Re: [PATCH v4 11/12] KVM: x86/svm/pmu: Add AMD PerfMonV2 support

From: Like Xu
Date: Mon Apr 10 2023 - 07:34:26 EST


On 7/4/2023 10:44 pm, Sean Christopherson wrote:
On Fri, Apr 07, 2023, Like Xu wrote:
On 7/4/2023 9:35 am, Sean Christopherson wrote:
On Tue, Feb 14, 2023, Like Xu wrote:
+ case MSR_AMD64_PERF_CNTR_GLOBAL_STATUS:
+ if (!msr_info->host_initiated)
+ return 0; /* Writes are ignored */

Where is the "writes ignored" behavior documented? I can't find anything in the
APM that defines write behavior.

KVM would follow the real hardware behavior once specifications stay silent
on details or secret.

So is that a "this isn't actually documented anywhere" answer? It's not your
responsibility to get AMD to document their CPUs, but I want to clearly document
when KVM's behavior is based solely off of observed hardware behavior, versus an
actual specification.

Indeed, you draw a clearer line than APM or PPR.

Spec-defined:

RO: Read-only. Readable; writes are ignored (Per PPR "AccessType Definitions")
WO: Writable. Reads are undefined. (Per PPR "AccessType Definitions")
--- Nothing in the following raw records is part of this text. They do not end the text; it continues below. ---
monoclinic BeCuGaSe₃ [Cc, #9], +1% biaxial (001) strain at constant perpendicular cell length by MACE-MPA-0 (machine-learned potential) => energy relative to the unstrained cell 2.005 meV/atom, mean in-plane stress, positive in tension 1.507 GPa
trigonal CuIn₅Pd₄ [P3m1, #156], +2% biaxial strain parallel to (0001) by PET-MAD-S 1.6 (machine-learned potential) => energy relative to the unstrained cell 2.357 meV/atom, mean in-plane stress, positive in tension 0.935 GPa
montroydite (HgO) [Pnma, #62], ε = +1.5% along [100], all other strain components zero by r²SCAN+rVV10 => energy relative to the unstrained cell 1.209 meV/atom, uniaxial stress, positive in tension 1.953 GPa
pyrite-type N₂Pt, -1.5% biaxial strain parallel to (111) by PET-MAD-S 1.6 (machine-learned potential) => energy relative to the unstrained cell 6.539 meV/atom, mean in-plane stress, positive in tension -7.624 GPa
low quartz (O₂Si), strained +3% in shear between [0001] and [112̄0] by non-SCC DFTB (tight binding) => energy relative to the unstrained cell 1.617 meV/atom, shear stress 1.387 GPa
monoclinic S₄TiZr [P2/m, #10], +3% biaxial (100) strain at constant perpendicular cell length by DFT-LDA => energy relative to the unstrained cell 16.79 meV/atom, mean in-plane stress, positive in tension 4.859 GPa
monoclinic Cl₆InK₄Tl [C2/m, #12], +1.5% biaxial strain parallel to (010) by DFT (PBEsol) => energy relative to the unstrained cell 1.359 meV/atom, mean in-plane stress, positive in tension 0.463 GPa
Cu2FeAlO4 [P-3m1], +1% biaxial strain in the (10-10) plane by PET-OMat-S (machine-learned potential) => energy relative to the unstrained cell 2.520 meV/atom, mean in-plane stress, positive in tension 3.768 GPa
tetragonal AuPd₃Y₂ [P4mm, #99], ε = +1.5% along [100], all other strain components zero by PET-OMat-S (machine-learned potential) => energy relative to the unstrained cell 1.474 meV/atom, uniaxial stress, positive in tension 1.569 GPa
triclinic C₁₈H₁₂Br₄ [P1̄, #2], +1.2% biaxial strain parallel to (001) by r²SCAN+D3(BJ) => energy relative to the unstrained cell 0.197 meV/atom, mean in-plane stress, positive in tension 0.173 GPa
Lu3ScSb4 [Pm-3m], +3% uniaxial strain along [111], other dimensions held by DFT (r2SCAN) (remark: doubtful) => energy relative to the unstrained cell 5.844 meV/atom
PdHF6 [C2/m], +1.5% biaxial strain in the (001) plane by rev-vdW-DF2 => energy relative to the unstrained cell -0.472 meV/atom, mean in-plane stress, positive in tension 0.501 GPa
orthorhombic GaInPSb [P222₁, #17], +2% biaxial strain parallel to (001) by PET-OMat-S+D3(BJ) (machine-learned potential) => energy relative to the unstrained cell 5.072 meV/atom, mean in-plane stress, positive in tension 1.441 GPa
tetragonal Ge₄Ni₂TaZr [P4mm, #99], strained +2.4% in shear between [001] and [100] by PET-OMat-S (machine-learned potential) => energy relative to the unstrained cell 2.492 meV/atom, shear stress 2.142 GPa
Ca3GeO5 [P-43m], -1.5% biaxial strain in the (001) plane, other dimensions held by DFT (r2SCAN) => energy relative to the unstrained cell 5.292 meV/atom, mean in-plane stress, positive in tension -3.610 GPa
rhombohedral Cu₅Sn [R32, #155], strained +0.75% in shear between [11̄00] and [0001] by PET-MAD-S 1.6 (machine-learned potential) => energy relative to the unstrained cell 0.102 meV/atom, shear stress 0.362 GPa
IrCu4Ag [P3m1], +1% uniaxial strain along [11-20] by SevenNet-l3i5 (machine-learned potential) => energy relative to the unstrained cell 0.573 meV/atom, uniaxial stress, positive in tension 1.329 GPa
TaAs2 [C2/m], -3% uniaxial strain along [010] by SOGGA => energy relative to the unstrained cell 10.90 meV/atom, uniaxial stress, positive in tension -6.747 GPa
Mg2Mn2S3Se [Cm], +3% uniaxial strain along [001], other dimensions held by SevenNet-0+D3(BJ) (machine-learned potential) => energy relative to the unstrained cell 5.492 meV/atom, uniaxial stress, positive in tension 2.609 GPa
orthorhombic Se₃Sn₄Te [Cmmm, #65], +2.4% biaxial (010) strain at constant perpendicular cell length by DFT (PBEsol) => energy relative to the unstrained cell 13.57 meV/atom, mean in-plane stress, positive in tension 3.109 GPa
orthorhombic As₂CaCePd₂ [Pmma, #51], uniaxial strain ∥ [001]: -1.6% by PET-OMat-S (machine-learned potential) => energy relative to the unstrained cell 1.703 meV/atom, uniaxial stress, positive in tension -1.631 GPa
Ag4Ge2S4TeSe [Cm], -1% biaxial strain in the (001) plane by DFT (PBEsol) => energy relative to the unstrained cell 1.334 meV/atom, mean in-plane stress, positive in tension -0.795 GPa
hexagonal MoP [P6₃/mmc, #194], +2% biaxial strain parallel to (0001) by PET-OMat-S (machine-learned potential) => energy relative to the unstrained cell 9.306 meV/atom, mean in-plane stress, positive in tension 5.496 GPa
Sc6TeSe [Amm2], +2% biaxial strain in the (001) plane by hybrid DFT (HSE06) => energy relative to the unstrained cell 8.594 meV/atom, mean in-plane stress, positive in tension 2.842 GPa
stannite CdCu₂SiTe₄, -4.5% biaxial (100) strain at constant perpendicular cell length by DFT (PBEsol) => energy relative to the unstrained cell 48.05 meV/atom, mean in-plane stress, positive in tension -6.854 GPa
tetragonal Br₄Rb₂S [I4/mmm, #139], strained +3% in shear between [100] and [001] by PET-OMat-S (machine-learned potential) => energy relative to the unstrained cell 0.441 meV/atom, shear stress 0.119 GPa
4H-Ag [P6₃/mmc, #194], strained +3% in shear between [11̄00] and [112̄0] by GFN1-xTB (tight binding) => energy relative to the unstrained cell 1.722 meV/atom, shear stress 0.884 GPa
trigonal Hg₃S₆Se₂Zn₅ [P3m1, #156], -1.6% biaxial strain parallel to (0001) by MACE-MPA-0 (machine-learned potential) => energy relative to the unstrained cell 3.501 meV/atom, mean in-plane stress, positive in tension -1.526 GPa
rhombohedral BaBiO₃, strained +1.2% in shear between [0001] and [112̄0] by PET-MAD-S 1.6 (machine-learned potential) => energy relative to the unstrained cell 0.175 meV/atom, shear stress 0.355 GPa
TiS3 [P21/m], +5.4% shear strain between [100] and [010] by PET-OMat-S+D3(BJ) (machine-learned potential) => energy relative to the unstrained cell 5.365 meV/atom, shear stress 1.780 GPa
rhombohedral Al₈CoMo₂Pt [R3, #146], -4.5% biaxial (101̄0) strain at constant perpendicular cell length by EAM (force field) (remark: doubtful: it relaxed to a cell whose proportions differ from the given one's by over 8%) => energy relative to the unstrained cell 45.88 meV/atom, mean in-plane stress, positive in tension -11.80 GPa
CuCrO2 [P63/mmc], -0.75% biaxial strain in the (0001) plane by rigid-ion Morse (force field) => energy relative to the unstrained cell 1.228 meV/atom, mean in-plane stress, positive in tension -2.369 GPa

And vPMU will refer to real HW observations for the (hidden) undefined behaviour.
More comments in the new version may help. Please check.


How about this:

/*
* Note, AMD ignores writes to reserved bits and read-only PMU MSRs,
* whereas Intel generates #GP on attempts to write reserved/RO MSRs.
*/

Looks good.

+ pmu->nr_arch_gp_counters = min_t(unsigned int,
+ ebx.split.num_core_pmc,
+ kvm_pmu_cap.num_counters_gp);
+ } else if (guest_cpuid_has(vcpu, X86_FEATURE_PERFCTR_CORE)) {
pmu->nr_arch_gp_counters = AMD64_NUM_COUNTERS_CORE;

This needs to be sanitized, no? E.g. if KVM only has access to 4 counters, but
userspace sets X86_FEATURE_PERFCTR_CORE anyways. Hrm, unless I'm missing something,
that's a pre-existing bug.

Now your point is that if a user space more capbility than KVM can support,
KVM should constrain it.
Your previous preference was that the user space can set capbilities that
evene if KVM doesn't support as long as it doesn't break KVM and host and the
guest will eat its own.

Letting userspace define a "bad" configuration is perfectly ok, but KVM needs to
be careful not to endanger itself by consuming the bad state. A good example is
the handling of nested SVM features in svm_vcpu_after_set_cpuid(). KVM lets
userspace define anything and everything, but KVM only actually tries to utilize
a feature if the feature is actually supported in hardware.

In this case, it's not clear to me that putting a bogus value into "nr_arch_gp_counters"
is safe (for KVM). And AIUI, the guest can't actually use more than
kvm_pmu_cap.num_counters_gp counters, i.e. KVM isn't arbitrarily restricting the
setup.

AFAI, when a guest has more counters (N) than the host (M), and they are all enabled,
thus KVM will create an equal number (N) of perf_events, and these events will occupy
real hardware counters (M) in the host perf scheduler subsystem in a round robin way.

From the point of view of a vCPU, its virtual counters can only occupy the hardware
part of the time slice to count for guest payload, which affects the accuracy. However,
from the host security point of view, too many counters will only result in too many
perf_events created by KVM, which is a normal usage for the perf subsystem, called
perf counter multiplexing. It seems to be safe (using perf API for KVM).

But considering that scheduling too many perf_events is also a performance overhead,
it can also be seen as a performance attack on the scheduling of vCPU processes on host.

Back to the diff itself, code for intel_pmu does a similar sanity check, thus here we just
let AMD_PMU follow the same decision pattern. Please refer to the latest version.